As above, the present invention has been described using the exemplary embodiments and the examples, but the present invention is not limited to the exemplary embodiments and the examples. Configurations and details of the present invention may have various modifications that can be understood by those skilled in the art within the scope of the present invention.

Some or all the above-mentioned embodiments may be described as the following appendices, but is not limited thereto.

Supplementary Note 1

A space-filling curve processing method in which a data processing device that performs space-filling curve processing on multi-dimensional data associated with a processing objective, and the space-filling curve processing method comprising:

referring to, by the data processing device, when performing processing on a subspace of a multi-dimensional space, distribution information indicating density distribution or cumulative distribution of a data constellation of a plurality of one-dimensional values obtained by performing the space-filling curve processing on the multi-dimensional data, so as to acquire data density of a one-dimensional value or range corresponding to the subspace;

determining, by the data processing device, whether to perform space-filling curve processing in accordance with the data density of the subspace; and

performing, by the data processing device, space-filling curve processing in accordance with the determination result.

Supplementary Note 2

The space-filling curve processing method according to Supplementary note 1, wherein in a process of subdividing each subspace of the multi-dimensional space and repeatedly performing the space-filling curve processing in a stepwise manner, and the space-filling curve processing method comprises:

performing, the data processing device, subdivision in a stepwise manner only on each subspace of which the data density is equal to or more than a threshold, and repeating the space-filling curve processing a predetermined number of times, and

stopping, the data processing device, the space-filling curve processing without performing further subdivision on each subspace of which the data density is less than a threshold.

Supplementary Note 3

The space-filling curve processing method according to Supplementary note 2, comprising:

when the processing for the subspace of the multi-dimensional space is a retrieval process of acquiring a plurality of one-dimensional attribute values or ranges corresponding to a multi-dimensional attribute value or range, obtaining, by the data processing device, as retrieval ranges, each subspace in which the space-filling curve processing is stopped in accordance with the data density and each subspace which is obtained by performing the space-filling curve processing the predetermined number of times. cl Supplementary Note 4

The space-filling curve processing method according to any one of Supplementary notes 1 to 3, wherein the data processing device further includes a distribution information storage device, and the space-filling curve processing method comprises:

using, by the data processing device, as an input, a data constellation of a plurality of one-dimensional values obtained by performing space-filling curve processing on multi-dimensional data associated with a processing objective, so as to generate distribution information indicating density distribution or cumulative distribution of the data constellation,

storing, by the data processing device, the generated distribution information in the distribution information storage device, and

referring, by the data processing device, to the distribution information stored in the distribution information storage device, so as to acquire data density of a one-dimensional value or range corresponding to the subspace.
•••
→ DIRECTIONS: In the supplementary notes on space-filling curve processing, where is the generated distribution information stored?

→ RECORDED DATA:
•••
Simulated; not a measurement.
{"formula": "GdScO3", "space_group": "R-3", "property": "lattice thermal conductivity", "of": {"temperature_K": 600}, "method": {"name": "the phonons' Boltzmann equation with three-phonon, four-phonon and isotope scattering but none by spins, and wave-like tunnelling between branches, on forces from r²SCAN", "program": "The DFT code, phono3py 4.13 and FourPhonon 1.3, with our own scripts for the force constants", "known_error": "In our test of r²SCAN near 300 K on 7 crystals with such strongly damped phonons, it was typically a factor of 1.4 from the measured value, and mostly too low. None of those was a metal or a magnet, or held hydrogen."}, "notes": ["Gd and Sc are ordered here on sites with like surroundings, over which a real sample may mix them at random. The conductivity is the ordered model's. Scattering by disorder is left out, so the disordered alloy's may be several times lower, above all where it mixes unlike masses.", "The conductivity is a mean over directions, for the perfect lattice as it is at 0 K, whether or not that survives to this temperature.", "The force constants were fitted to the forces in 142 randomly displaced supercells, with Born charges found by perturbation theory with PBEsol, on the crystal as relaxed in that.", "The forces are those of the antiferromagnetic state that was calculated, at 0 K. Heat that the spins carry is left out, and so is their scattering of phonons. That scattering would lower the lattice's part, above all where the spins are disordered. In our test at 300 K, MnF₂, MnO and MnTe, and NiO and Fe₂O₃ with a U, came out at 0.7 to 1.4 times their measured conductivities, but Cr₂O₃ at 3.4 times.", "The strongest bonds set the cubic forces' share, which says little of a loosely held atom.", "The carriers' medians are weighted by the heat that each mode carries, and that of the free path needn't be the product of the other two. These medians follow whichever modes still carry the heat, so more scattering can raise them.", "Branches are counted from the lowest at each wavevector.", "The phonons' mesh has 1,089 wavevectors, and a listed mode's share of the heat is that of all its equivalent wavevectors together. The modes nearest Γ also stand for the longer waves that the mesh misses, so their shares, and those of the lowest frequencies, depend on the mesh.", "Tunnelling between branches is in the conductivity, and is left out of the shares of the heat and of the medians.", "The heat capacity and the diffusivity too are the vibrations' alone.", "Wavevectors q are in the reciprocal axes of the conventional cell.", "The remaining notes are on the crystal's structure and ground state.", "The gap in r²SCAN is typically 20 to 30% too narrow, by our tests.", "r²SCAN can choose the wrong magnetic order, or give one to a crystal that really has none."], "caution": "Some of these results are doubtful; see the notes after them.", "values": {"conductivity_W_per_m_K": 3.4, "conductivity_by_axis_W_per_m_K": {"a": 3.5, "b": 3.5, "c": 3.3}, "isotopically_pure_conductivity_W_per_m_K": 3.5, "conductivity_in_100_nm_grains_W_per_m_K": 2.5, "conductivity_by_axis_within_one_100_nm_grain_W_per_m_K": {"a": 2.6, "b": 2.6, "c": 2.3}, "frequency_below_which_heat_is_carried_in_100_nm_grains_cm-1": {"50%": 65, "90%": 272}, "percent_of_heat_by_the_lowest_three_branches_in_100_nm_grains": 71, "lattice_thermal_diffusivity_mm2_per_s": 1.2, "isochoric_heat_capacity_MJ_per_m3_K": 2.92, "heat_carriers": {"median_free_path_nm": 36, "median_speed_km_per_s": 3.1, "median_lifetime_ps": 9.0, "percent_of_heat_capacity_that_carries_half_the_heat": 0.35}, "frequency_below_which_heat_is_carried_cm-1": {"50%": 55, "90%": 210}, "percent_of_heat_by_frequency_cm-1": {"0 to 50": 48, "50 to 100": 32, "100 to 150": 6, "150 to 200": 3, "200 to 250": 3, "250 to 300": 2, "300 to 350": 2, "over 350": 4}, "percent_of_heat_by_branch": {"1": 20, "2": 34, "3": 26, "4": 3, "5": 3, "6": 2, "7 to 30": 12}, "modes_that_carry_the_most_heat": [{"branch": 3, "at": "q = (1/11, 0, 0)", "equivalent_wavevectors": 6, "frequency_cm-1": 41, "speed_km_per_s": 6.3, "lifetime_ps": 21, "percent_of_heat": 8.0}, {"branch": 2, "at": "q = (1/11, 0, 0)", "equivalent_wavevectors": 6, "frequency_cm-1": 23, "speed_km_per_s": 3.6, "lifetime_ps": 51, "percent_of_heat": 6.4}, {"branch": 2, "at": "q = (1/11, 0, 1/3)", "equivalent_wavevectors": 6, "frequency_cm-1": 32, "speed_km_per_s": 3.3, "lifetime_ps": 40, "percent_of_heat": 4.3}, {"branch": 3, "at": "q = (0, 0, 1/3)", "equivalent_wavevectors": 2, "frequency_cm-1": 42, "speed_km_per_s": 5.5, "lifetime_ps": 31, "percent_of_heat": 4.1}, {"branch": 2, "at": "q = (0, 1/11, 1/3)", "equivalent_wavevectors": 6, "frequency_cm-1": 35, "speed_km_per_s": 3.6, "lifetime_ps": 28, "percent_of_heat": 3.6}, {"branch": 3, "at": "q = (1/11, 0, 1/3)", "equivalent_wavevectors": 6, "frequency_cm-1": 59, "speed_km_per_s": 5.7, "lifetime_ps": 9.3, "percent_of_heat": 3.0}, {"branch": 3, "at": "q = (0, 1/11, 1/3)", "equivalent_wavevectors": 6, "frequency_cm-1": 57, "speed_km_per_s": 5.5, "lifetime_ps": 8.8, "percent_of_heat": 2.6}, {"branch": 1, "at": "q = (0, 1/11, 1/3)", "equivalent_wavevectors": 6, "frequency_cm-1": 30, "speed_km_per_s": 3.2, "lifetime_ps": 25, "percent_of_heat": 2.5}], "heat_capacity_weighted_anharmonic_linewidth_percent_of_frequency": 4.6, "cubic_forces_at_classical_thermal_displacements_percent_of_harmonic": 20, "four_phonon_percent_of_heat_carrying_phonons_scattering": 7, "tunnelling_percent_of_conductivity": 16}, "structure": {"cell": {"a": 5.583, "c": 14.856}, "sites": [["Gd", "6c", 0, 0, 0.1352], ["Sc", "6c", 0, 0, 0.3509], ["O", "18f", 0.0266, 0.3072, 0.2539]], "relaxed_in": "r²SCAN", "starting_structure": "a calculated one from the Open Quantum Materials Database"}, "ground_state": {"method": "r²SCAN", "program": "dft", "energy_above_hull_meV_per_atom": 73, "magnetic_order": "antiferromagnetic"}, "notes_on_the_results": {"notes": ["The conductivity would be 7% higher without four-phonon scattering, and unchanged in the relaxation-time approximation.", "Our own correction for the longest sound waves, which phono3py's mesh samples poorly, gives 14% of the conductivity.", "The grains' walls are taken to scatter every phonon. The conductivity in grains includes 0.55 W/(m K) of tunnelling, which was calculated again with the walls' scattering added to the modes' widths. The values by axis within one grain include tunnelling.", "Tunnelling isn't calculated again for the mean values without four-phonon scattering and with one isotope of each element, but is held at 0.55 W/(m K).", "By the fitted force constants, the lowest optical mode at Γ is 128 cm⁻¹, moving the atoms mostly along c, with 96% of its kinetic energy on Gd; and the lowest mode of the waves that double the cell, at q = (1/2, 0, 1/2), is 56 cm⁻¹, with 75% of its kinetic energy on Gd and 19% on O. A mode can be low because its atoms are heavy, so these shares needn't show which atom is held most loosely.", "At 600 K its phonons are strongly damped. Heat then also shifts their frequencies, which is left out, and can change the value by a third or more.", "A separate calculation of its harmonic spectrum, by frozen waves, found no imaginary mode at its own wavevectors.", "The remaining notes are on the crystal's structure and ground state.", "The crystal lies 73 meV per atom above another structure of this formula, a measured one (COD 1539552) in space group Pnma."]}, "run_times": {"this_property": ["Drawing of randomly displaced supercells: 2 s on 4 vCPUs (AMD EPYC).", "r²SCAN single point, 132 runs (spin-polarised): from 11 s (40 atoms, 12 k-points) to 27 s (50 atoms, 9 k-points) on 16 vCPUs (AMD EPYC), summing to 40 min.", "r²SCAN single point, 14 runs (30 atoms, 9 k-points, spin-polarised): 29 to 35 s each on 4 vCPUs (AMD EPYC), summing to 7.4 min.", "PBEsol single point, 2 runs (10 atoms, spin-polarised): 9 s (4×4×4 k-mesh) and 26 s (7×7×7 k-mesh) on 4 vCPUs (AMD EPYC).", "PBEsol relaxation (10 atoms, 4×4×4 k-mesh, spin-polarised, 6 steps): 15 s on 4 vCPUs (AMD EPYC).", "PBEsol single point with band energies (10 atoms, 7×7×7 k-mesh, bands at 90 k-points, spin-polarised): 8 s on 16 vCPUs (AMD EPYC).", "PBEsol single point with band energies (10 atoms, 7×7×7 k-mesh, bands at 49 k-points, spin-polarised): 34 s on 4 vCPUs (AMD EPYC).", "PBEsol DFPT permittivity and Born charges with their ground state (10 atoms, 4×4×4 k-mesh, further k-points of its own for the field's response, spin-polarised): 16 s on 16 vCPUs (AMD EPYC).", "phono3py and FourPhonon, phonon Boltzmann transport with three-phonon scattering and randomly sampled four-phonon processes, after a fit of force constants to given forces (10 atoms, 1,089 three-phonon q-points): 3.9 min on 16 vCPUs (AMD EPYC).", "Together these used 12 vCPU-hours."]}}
•••
→ SOLUTION TO THE PROBLEM: In the distribution information storage device.